Jupiter’s Legacy, the comic and the show, tells the story of a group of superpowered beings (led in the show by Josh Duhamel, Ben Daniels and Leslie Bibb), now in their twilight years, and their superpowered offspring, who are challenged in every possible way as they try to live up to their parents’ legacy. Flitting between time periods (so Duhamel and co won’t always be in old-age make-up), it’s not as drenched in irony as some of Millar’s previous work. This will still have plot twists ahoy, unexpected character deaths and plenty of the old ultra-violence, but Millar has approached it from a very different point of view. “You couldn’t just do the thing about bank robbers and a supervillain getting powers,” he says. “It’s a 50-year story self-contained inside one franchise. It’s got a cast of 50 or 60 super-characters. The
story starts in 1929 and runs until the end of time. It runs through all time and space and explains the mystery of human existence, all tied into a superhero story.”

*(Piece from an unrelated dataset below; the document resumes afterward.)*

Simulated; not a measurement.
{"material": "amorphous Si₉₂Mg₈ oxynitride with 17% N", "nominal_atomic_percent": {"Mg": 2.89, "N": 10.86, "O": 53.03, "Si": 33.22}, "how_its_cells_were_made": "The learned potential PET-MAD-S 1.6 cooled 6 melts of about 101 atoms (starting temperature 4100 to 4500 K) at 90 to 98 K/ps, with its pressure corrected to DFT's, to 45% of their starting temperature, and then to 300 K in a few ps. VASP, in r²SCAN+rVV10 without spin, then relaxed each glass's atoms and volume at 0 K. Springs kept the hot anions from pairing. So fast a quench leaves more disorder than a real glass has, and the composition may really crystallise or unmix.", "cell": "Number 1 of 6. One cell's values scatter about the glass's.", "atoms_in_the_cell": {"Mg": 3, "N": 10, "O": 52, "Si": 32}, "structure": {"method": "A learned potential's quench, last relaxed in r²SCAN+rVV10 by our DFT code.", "cubic_cell_side_angstrom": 10.762, "positions_angstrom": {"Mg": [[5.22, 9.27, 4.57], [1.08, 8.59, 9.65], [1.11, 1.15, 10.0]], "N": [[3.93, 5.24, 7.74], [9.4, 0.14, 5.45], [0.01, 2.89, 9.73], [6.07, 7.58, 7.69], [1.34, 0.8, 6.33], [10.05, 8.33, 10.56], [7.89, 9.67, 6.93], [7.48, 1.3, 10.73], [5.47, 1.94, 9.46], [1.87, 3.66, 6.44]], "O": [[6.56, 5.37, 8.51], [10.14, 5.61, 10.02], [4.08, 4.31, 5.26], [1.3, 10.33, 8.8], [2.71, 1.99, 8.44], [0.15, 4.01, 3.07], [2.04, 7.51, 2.19], [5.29, 10.06, 6.57], [6.86, 1.42, 6.52], [5.23, 10.5, 0.45], [6.32, 10.05, 8.99], [7.96, 5.85, 6.37], [0.18, 0.01, 0.83], [4.04, 1.73, 6.37], [9.17, 1.34, 7.9], [10.51, 6.49, 2.63], [0.98, 8.03, 4.55], [4.61, 7.77, 1.57], [6.61, 4.02, 0.32], [10.59, 5.45, 5.67], [9.19, 7.81, 5.27], [2.83, 3.86, 2.92], [9.4, 1.67, 2.04], [4.25, 1.33, 2.25], [2.98, 9.87, 1.67], [6.22, 7.98, 3.69], [9.93, 3.85, 7.44], [3.55, 8.53, 4.55], [8.75, 7.15, 8.47], [1.29, 2.15, 1.63], [3.12, 1.16, 10.67], [2.47, 6.37, 5.83], [10.51, 8.98, 2.5], [6.94, 1.22, 2.59], [10.44, 2.66, 5.26], [10.6, 9.21, 7.03], [1.69, 5.23, 9.19], [2.27, 8.87, 6.79], [3.61, 3.75, 10.15], [4.39, 6.25, 9.86], [7.86, 6.52, 0.0], [6.55, 5.96, 2.07], [2.67, 8.17, 10.48], [8.7, 5.37, 4.02], [8.45, 10.06, 1.38], [5.38, 0.66, 4.46], [5.41, 3.26, 3.41], [4.44, 5.88, 3.3], [1.28, 4.58, 0.8], [8.05, 3.32, 9.06], [8.82, 4.64, 1.56], [0.55, 0.72, 3.63]], "Si": [[4.2, 4.36, 3.66], [0.05, 1.08, 5.14], [3.86, 0.29, 1.1], [0.16, 3.93, 6.17], [6.38, 9.25, 7.59], [6.14, 0.44, 10.08], [1.44, 3.7, 2.13], [3.81, 2.26, 9.62], [0.52, 4.48, 10.11], [3.11, 8.25, 1.23], [8.08, 0.88, 1.5], [9.91, 9.4, 1.05], [9.3, 9.23, 6.06], [2.38, 7.95, 5.4], [9.52, 2.81, 8.6], [5.37, 0.89, 6.09], [9.15, 6.17, 5.34], [7.44, 5.29, 0.96], [0.15, 1.11, 2.11], [1.23, 10.05, 7.22], [2.47, 2.05, 6.81], [3.06, 4.96, 6.31], [6.91, 2.81, 10.07], [9.24, 6.95, 10.03], [7.47, 6.48, 7.75], [9.74, 5.1, 2.8], [5.17, 6.25, 8.41], [0.67, 7.75, 2.99], [5.52, 1.68, 3.16], [8.3, 0.61, 6.73], [3.28, 5.13, 9.33], [5.48, 6.99, 2.71]]}}, "density": {"method": "The volume that VASP's r²SCAN+rVV10 gave after the learned potential's quench.", "known_error": "It was 4% from the measured density (root mean square) in 45 oxide glasses and dense films.", "g_per_cm3": 2.59}, "thermal_conductivity": {"method": "Calculated by the harmonic theory of Allen and Feldman, in r²SCAN+rVV10 without spin, by our plane-wave PAW DFT code. That relaxed the cell's atoms again at its volume, to 0.003 eV/Å, and found its force constants by perturbation theory, at 500 eV and Γ. They were interpolated to 4×4×4 wavevectors, with the long-ranged forces of the Born charges. A mode's diffusivity sums its couplings to the others by the heat flux, and we gave that sum's delta function a Gaussian's standard deviation of 1.6 meV, which is four spacings of the lower half of the modes. The modes have Bose–Einstein statistics, and the structure is frozen at every temperature. Anharmonicity, the long free paths of sound waves, any electrons' heat and a film's interfaces are left out.", "known_error": "It usually reads low, and it failed its check on films. For about 55 bulk oxide glasses at room temperature, it gave a median 0.8 of the measured value, and 0.65 to 1.1 for eight in ten. About a quarter of those were measured as diffusivities, which we multiplied by our own heat capacities. For 19 oxide and nitride films the median was 0.8 too, but that range was 0.5 to 1.6, and it predicted the changes between one laboratory's films no better than assuming none. In–Zn and In–Ga–Zn oxides read 0.45 to 0.75, and no oxide of Hf or Zr could be checked. Other temperatures are nearly unchecked, and the cold values can be much lower still, as Si₃N₄'s was at 100 K.", "at_300_k_w_per_m_k": 1.07, "along_x_y_and_z_at_300_k_w_per_m_k": [1.08, 1.1, 1.02], "by_temperature_w_per_m_k": {"100 K": 0.487, "150 K": 0.704, "200 K": 0.86, "250 K": 0.976, "300 K": 1.07, "400 K": 1.19, "500 K": 1.27, "600 K": 1.32}}, "dielectric_response": {"method": "Perturbation theory in r²SCAN+rVV10 by our DFT code, on a shifted 2×2×2 mesh, with the ions' part from the harmonic modes at Γ. One soft mode can dominate that part in a cell.", "known_error": "These weren't themselves checked against measurements. In 356 oxide cells both constants were a median 2% above those of a method in VASP, whose static constant erred by about 25% against measured oxides. That one was 1.6 to 1.8 times too high for five of nine films with much La or Zr, and only 0.4 to 0.6 of the four highest measured constants, those of Nb₂O₅, SrTa₂O₆, LaLuO₃ and a bismuth borate.", "electronic_dielectric_constant": 2.57, "static_dielectric_constant": 5.18, "mean_born_charges_e": {"Mg": 2.0, "N": -2.03, "O": -1.71, "Si": 3.23}}, "run_times": ["r²SCAN+rVV10 relaxation, perturbation theory with a field and Allen–Feldman sums in our DFT code (97 atoms): 383 s on 16 vCPUs (AMD EPYC)."]}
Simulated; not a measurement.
{"formula": "HoAsO4", "space_group": "I4_1/amd", "property": "Seebeck coefficient against doping and temperature", "of": {"carriers": "holes"}, "method": {"name": "Boltzmann equation at a constant relaxation time, on HSE06's bands without spin–orbit coupling, as our own script fitted them to its levels and r²SCAN's", "program": "Our DFT code and BoltzTraP2 26.3.1", "known_error": "In our only tests with gaps over 1 eV in r²SCAN, on three oxides and TiCoSb, whose gaps reach 2.2 eV, it fell short of all 14 measured coefficients, typically by a third. Those tests were with spin–orbit coupling."}, "notes": ["BoltzTraP2 interpolated the bands from 128 k-points that symmetry leaves distinct, and misses further points near the edges by about 2 meV.", "Each mass is that of one parabolic band with as many holes and the same conductivity or Seebeck coefficient.", "The values without an axis are for grains of all orientations side by side.", "While one sign of carrier conducts, the coefficient depends on how the relaxation time changes with energy, and not on its length. The second set of values has scattering in proportion to the density of states, which in doped crystals missed measurements by more, nearly always falling short, and sometimes had the wrong sign.", "Doping only moves the Fermi level in the static crystal's bands, which is crude at 10²¹ per cm³. Phonon drag and polarons are left out, and whether the crystal can be so doped or so heated isn't calculated.", "The remaining notes are on the crystal's structure and ground state.", "Ho is calculated as trivalent, with its 4f electrons held in the core, so their moment and levels are left out. Its PAW file is pslibrary's, regenerated with an added f projector that was set by agreement with VASP.", "The gap in r²SCAN is usually too narrow, but the 4f levels that are left out, above all Pr's and Tb's, can really lie inside a wide gap, and make the real one narrower still."], "caution": "Some of these results are doubtful; see the notes after them.", "structure": {"origin_choice": 2, "cell": {"a": 7.027, "c": 6.264}, "sites": [["Ho", "4a", 0, 0.75, 0.125], ["As", "4b", 0, 0.25, 0.375], ["O", "16h", 0, 0.068, 0.1995]], "relaxed_in": "r²SCAN", "starting_structure": "a calculated one from the Materials Project"}, "values": {"net_doping_per_cm3": [1e+18, 1e+19, 1e+20, 1e+21], "seebeck_coefficient_microvolt_per_K": {"300 K": [747, 549, 354, 177], "600 K": [838, 640, 442, 247], "900 K": [874, 676, 477, 279]}, "seebeck_coefficient_with_scattering_by_density_of_states_microvolt_per_K": {"300 K": [655, 458, 265, 118], "600 K": [775, 577, 380, 197], "900 K": [830, 632, 434, 241]}, "seebeck_coefficient_by_axis_microvolt_per_K": {"a": {"300 K": [737, 539, 344, 168], "600 K": [827, 628, 430, 236], "900 K": [864, 666, 468, 270]}, "c": {"300 K": [791, 593, 396, 210], "600 K": [874, 675, 477, 278], "900 K": [898, 700, 501, 301]}}, "conductivity_over_relaxation_time_1e18_per_ohm_m_s": {"300 K": [0.0097, 0.097, 0.97, 9.8], "600 K": [0.0095, 0.095, 0.95, 9.4], "900 K": [0.0086, 0.086, 0.86, 8.5]}, "conductivity_over_relaxation_time_by_axis_1e18_per_ohm_m_s": {"a": {"300 K": [0.012, 0.12, 1.2, 12], "600 K": [0.011, 0.11, 1.1, 10], "900 K": [0.0093, 0.093, 0.92, 9.0]}, "c": {"300 K": [0.0051, 0.051, 0.53, 6.2], "600 K": [0.007, 0.07, 0.7, 7.4], "900 K": [0.0073, 0.073, 0.73, 7.4]}}, "fermi_level_below_the_valence_band_top_eV": {"300 K": [-0.15, -0.09, -0.03, 0.05], "600 K": [-0.37, -0.25, -0.13, 0.0], "900 K": [-0.6, -0.43, -0.25, -0.06]}, "conductivity_mass_in_electron_masses": {"300 K": [2.9, 2.9, 2.9, 2.9], "600 K": [3.0, 3.0, 3.0, 3.0], "900 K": [3.3, 3.3, 3.3, 3.3]}, "seebeck_mass_in_electron_masses": {"300 K": [7.1, 7.1, 7.2, 7.9], "600 K": [7.2, 7.2, 7.2, 7.2], "900 K": [6.3, 6.3, 6.3, 6.2]}, "highest_power_factor_over_relaxation_time_1e10_W_per_m_K2_s": {"300 K": 31, "600 K": 57, "900 K": 66}, "doping_at_that_power_factor_per_cm3": {"300 K": 1e+21, "600 K": 1e+21, "900 K": 1e+21}, "seebeck_coefficient_at_that_power_factor_microvolt_per_K": {"300 K": 177, "600 K": 247, "900 K": 279}, "gap_of_these_bands_eV": 6.07}, "ground_state": {"method": "r²SCAN", "program": "our DFT code", "energy_above_hull_meV_per_atom": 0, "magnetic_order_without_4f_moments": "none"}, "notes_on_the_results": {"notes": ["The bands are r²SCAN's, corrected by a fit to HSE06's own levels at 57 k-points. Near the edges the fit misses a point that is left out of it by about 4 meV, on average.", "The bands have a gap of 6.07 eV, against a gap of 4.82 eV in r²SCAN. The 4f electrons of Ho are held in the core. That leaves out their moments, which would scatter the carriers, and their levels, which may lie in the gap and trap them.", "Within 0.3 eV of their top, the valence bands have maxima at Γ (one valley) and at a point near k = (0, 0, 0.4) (2 valleys, shared by 2 bands, 0.09 eV lower). Here k is in the reciprocal axes of the conventional cell. Valleys with a barrier of under 15 meV between them count as one.", "These bands leave out spin–orbit coupling, which our DFT code can't give with the PAW files that we made to hold 4f in the core. It would change the coefficient wherever it splits or moves a band's edge. In VASP's r²SCAN, the bands have a gap of 4.75 eV with it, and a gap of 4.75 eV without.", "The highest power factor is sought among the dopings of 10¹⁷ to 10²¹ per cm³ that give the coefficient the carriers' own sign, and leave the Fermi level within 0.5 eV of the gap. At 300, 600 and 900 K it is still rising at one of those limits.", "The remaining notes are on the crystal's structure and ground state.", "Only estimates put some other structures of this formula higher, so one may still be lower. They rest partly on a stored DFT result in our DFT code's r²SCAN+rVV10, shifted by a fit to the scale of our DFT code's r²SCAN, and partly on a structure that a learned potential relaxed, and DFT didn't."]}, "run_times": {"this_property": ["Our DFT code, r²SCAN single point with band energies, 5 runs (12 atoms, 4×4×4 k-mesh): from 5 s (bands at 16 k-points) to 30 s (bands at 96 k-points) on 4 vCPUs, summing to 59 s.", "Gaussian-process model of a hybrid's correction to the bands, 3 runs: 1 s each on 4 vCPUs (AMD EPYC), summing to 3 s.", "Our DFT code, HSE06 single point with band energies, 2 runs (12 atoms, 32 k-points, light settings): 1.8 min (bands at 20 k-points) and 2.2 min (bands at 28 k-points) on 16 vCPUs (Intel Xeon).", "BoltzTraP2, band interpolation and Boltzmann transport (12 atoms, 11 bands, 128 irreducible k-points): 4 s on 4 vCPUs (AMD EPYC).", "BoltzTraP2, band interpolation and search for valleys (12 atoms, 11 bands, 128 irreducible k-points): 2 s on 4 vCPUs (AMD EPYC).", "Together these used 70 vCPU-minutes."]}}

Netflix, we all know, has rivers of cash, but does it have enough to support such a grandiose vision? “That’s what’s really great,” says Millar. “Right now, there is nobody with more money than Netflix, which from a storyteller’s point of view is the most exciting thing in the world. There hasn’t been one conversation where someone said, ‘Can we make that explosion slightly smaller?’ Ambitious ideas are being rewarded.”
Even so, Jupiter’s Legacy is about to launch into a marketplace that, after a fallow period, is crowded with superheroes, particularly on the small screen, with Disney+’s aggressive strategy of stringing MCU show after MCU show together. Millar, however, is confident that his creation can thrive within that marketplace, even if the brand-recognition factor isn’t as high as it would be with a Wandavision or a Loki.
“I think in a weird way we’re not going to have an issue with the crowded field that we would have had in normal circumstances,” he says. “Compared to a typical year, this feels like 2002. There’s almost no other superhero content out there. And the last big superhero thing was probably Avengers: Endgame, so just when viewers were saying there was oversaturation, now there’s starvation, which is the perfect time to come along with something really cool.” How cool, exactly, is it? “It’s part-2001, part-avengers, part-godfather II,” says Millar.
See what we mean about being never knowingly undersold?